▶ What you need to do
Copy out exactly the lines from the start of the data to the line containing "classing of a". Include both.

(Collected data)
==*==
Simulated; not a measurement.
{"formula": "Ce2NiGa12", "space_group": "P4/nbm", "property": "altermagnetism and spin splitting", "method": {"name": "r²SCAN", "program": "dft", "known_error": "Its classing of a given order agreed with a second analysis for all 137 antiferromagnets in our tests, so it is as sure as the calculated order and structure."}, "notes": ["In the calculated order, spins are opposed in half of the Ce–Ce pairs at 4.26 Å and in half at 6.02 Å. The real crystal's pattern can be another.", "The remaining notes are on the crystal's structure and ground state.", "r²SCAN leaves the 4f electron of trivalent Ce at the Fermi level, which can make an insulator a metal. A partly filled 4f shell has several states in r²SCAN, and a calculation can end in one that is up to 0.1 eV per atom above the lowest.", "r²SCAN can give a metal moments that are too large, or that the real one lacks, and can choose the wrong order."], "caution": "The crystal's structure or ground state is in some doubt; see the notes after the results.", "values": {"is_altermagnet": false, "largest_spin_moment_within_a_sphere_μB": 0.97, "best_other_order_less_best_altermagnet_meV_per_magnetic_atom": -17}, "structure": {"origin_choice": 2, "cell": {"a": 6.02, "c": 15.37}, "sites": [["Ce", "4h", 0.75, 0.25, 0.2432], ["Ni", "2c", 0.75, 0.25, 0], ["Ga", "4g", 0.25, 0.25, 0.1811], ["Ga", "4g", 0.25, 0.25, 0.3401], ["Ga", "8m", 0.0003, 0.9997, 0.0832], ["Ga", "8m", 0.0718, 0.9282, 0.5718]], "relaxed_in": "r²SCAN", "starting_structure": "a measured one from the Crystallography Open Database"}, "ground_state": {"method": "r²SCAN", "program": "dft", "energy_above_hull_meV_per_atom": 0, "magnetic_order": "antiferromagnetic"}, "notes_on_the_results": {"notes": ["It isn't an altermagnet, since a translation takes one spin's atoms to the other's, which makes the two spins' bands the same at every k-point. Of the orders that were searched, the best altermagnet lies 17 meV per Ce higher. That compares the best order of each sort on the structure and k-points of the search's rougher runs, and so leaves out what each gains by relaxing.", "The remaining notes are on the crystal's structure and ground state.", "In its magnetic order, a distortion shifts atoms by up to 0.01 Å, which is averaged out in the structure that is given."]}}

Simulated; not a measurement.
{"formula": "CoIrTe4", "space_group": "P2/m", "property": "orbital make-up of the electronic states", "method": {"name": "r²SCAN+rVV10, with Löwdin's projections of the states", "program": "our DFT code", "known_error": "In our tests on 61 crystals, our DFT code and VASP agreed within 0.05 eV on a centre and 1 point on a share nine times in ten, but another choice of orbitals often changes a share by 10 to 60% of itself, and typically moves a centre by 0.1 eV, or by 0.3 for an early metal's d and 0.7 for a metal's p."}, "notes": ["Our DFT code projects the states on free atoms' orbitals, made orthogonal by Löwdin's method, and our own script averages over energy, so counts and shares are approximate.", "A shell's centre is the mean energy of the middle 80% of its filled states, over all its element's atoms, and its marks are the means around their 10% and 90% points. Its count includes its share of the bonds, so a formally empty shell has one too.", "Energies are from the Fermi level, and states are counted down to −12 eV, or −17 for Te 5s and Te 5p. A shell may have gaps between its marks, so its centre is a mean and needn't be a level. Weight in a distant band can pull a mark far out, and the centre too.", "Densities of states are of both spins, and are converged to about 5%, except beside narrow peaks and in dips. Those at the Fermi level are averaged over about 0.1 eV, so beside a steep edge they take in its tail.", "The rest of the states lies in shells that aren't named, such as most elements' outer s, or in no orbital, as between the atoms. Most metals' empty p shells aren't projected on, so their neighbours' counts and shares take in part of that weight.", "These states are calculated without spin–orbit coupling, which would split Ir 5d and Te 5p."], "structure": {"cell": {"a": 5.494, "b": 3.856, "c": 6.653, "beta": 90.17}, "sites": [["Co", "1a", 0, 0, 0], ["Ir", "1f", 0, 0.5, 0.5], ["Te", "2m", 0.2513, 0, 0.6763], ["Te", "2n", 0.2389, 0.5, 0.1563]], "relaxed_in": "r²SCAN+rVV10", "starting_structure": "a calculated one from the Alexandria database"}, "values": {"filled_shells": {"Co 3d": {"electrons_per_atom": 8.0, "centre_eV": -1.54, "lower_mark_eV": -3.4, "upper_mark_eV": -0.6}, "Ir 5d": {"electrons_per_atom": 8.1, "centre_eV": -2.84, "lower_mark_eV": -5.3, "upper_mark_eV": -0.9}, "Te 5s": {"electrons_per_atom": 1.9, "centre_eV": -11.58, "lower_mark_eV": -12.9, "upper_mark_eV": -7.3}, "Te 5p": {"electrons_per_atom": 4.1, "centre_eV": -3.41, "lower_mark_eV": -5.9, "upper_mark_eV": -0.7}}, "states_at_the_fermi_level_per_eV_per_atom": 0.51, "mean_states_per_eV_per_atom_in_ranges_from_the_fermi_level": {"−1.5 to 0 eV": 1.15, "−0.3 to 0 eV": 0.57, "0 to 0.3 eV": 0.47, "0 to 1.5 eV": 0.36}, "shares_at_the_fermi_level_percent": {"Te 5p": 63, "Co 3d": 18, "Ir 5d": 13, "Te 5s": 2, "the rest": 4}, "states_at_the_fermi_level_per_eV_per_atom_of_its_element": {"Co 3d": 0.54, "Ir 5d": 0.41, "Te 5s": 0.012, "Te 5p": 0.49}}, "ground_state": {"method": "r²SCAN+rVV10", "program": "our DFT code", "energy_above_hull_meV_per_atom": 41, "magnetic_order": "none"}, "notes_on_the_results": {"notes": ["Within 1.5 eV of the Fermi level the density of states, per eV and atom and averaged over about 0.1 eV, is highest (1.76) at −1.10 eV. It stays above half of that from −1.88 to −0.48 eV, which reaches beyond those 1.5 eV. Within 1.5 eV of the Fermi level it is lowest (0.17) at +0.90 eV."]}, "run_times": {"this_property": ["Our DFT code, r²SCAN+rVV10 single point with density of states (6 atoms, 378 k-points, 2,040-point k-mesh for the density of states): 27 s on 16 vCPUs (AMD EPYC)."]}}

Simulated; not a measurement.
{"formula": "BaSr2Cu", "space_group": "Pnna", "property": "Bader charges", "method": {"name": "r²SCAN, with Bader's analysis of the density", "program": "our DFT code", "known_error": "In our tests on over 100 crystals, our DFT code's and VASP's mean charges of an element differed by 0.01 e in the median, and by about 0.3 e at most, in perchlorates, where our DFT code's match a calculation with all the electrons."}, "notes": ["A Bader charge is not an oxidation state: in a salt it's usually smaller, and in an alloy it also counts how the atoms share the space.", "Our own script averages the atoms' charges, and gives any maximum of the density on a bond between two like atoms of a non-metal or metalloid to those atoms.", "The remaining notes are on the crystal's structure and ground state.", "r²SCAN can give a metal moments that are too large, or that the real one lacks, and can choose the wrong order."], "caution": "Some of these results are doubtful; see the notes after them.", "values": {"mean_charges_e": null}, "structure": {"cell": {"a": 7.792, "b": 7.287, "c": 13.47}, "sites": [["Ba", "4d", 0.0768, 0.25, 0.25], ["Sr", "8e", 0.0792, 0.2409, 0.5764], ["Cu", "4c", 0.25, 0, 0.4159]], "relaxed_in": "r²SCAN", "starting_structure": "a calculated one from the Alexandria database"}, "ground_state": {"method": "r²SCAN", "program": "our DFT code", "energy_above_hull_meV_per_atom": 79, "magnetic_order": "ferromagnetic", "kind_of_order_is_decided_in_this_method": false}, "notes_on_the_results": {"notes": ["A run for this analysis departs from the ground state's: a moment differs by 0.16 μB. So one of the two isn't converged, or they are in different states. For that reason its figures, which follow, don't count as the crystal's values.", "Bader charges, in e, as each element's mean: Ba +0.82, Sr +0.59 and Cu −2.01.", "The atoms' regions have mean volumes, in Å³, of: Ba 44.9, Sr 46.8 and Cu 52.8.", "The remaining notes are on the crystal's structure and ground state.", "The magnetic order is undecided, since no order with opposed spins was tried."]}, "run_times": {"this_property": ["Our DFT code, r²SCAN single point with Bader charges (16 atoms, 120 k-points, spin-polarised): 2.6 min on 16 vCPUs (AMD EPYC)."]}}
==*==
▶ Written response
Simulated; not a measurement.
{"formula": "Ce2NiGa12", "space_group": "P4/nbm", "property": "altermagnetism and spin splitting", "method": {"name": "r²SCAN", "program": "dft", "known_error": "Its classing of a given order agreed with a second analysis for all 137 antiferromagnets in our tests, so it is as sure as the calculated order and structure."}, "notes": ["In the calculated order, spins are opposed in half of the Ce–Ce pairs at 4.26 Å and in half at 6.02 Å. The real crystal's pattern can be another.", "The remaining notes are on the crystal's structure and ground state.", "r²SCAN leaves the 4f electron of trivalent Ce at the Fermi level, which can make an insulator a metal. A partly filled 4f shell has several states in r²SCAN, and a calculation can end in one that is up to 0.1 eV per atom above the lowest.", "r²SCAN can give a metal moments that are too large, or that the real one lacks, and can choose the wrong order."], "caution": "The crystal's structure or ground state is in some doubt; see the notes after the results.", "values": {"is_altermagnet": false, "largest_spin_moment_within_a_sphere_μB": 0.97, "best_other_order_less_best_altermagnet_meV_per_magnetic_atom": -17}, "structure": {"origin_choice": 2, "cell": {"a": 6.02, "c": 15.37}, "sites": [["Ce", "4h", 0.75, 0.25, 0.2432], ["Ni", "2c", 0.75, 0.25, 0], ["Ga", "4g", 0.25, 0.25, 0.1811], ["Ga", "4g", 0.25, 0.25, 0.3401], ["Ga", "8m", 0.0003, 0.9997, 0.0832], ["Ga", "8m", 0.0718, 0.9282, 0.5718]], "relaxed_in": "r²SCAN", "starting_structure": "a measured one from the Crystallography Open Database"}, "ground_state": {"method": "r²SCAN", "program": "dft", "energy_above_hull_meV_per_atom": 0, "magnetic_order": "antiferromagnetic"}, "notes_on_the_results": {"notes": ["It isn't an altermagnet, since a translation takes one spin's atoms to the other's, which makes the two spins' bands the same at every k-point. Of the orders that were searched, the best altermagnet lies 17 meV per Ce higher. That compares the best order of each sort on the structure and k-points of the search's rougher runs, and so leaves out what each gains by relaxing.", "The remaining notes are on the crystal's structure and ground state.", "In its magnetic order, a distortion shifts atoms by up to 0.01 Å, which is averaged out in the structure that is given."]}}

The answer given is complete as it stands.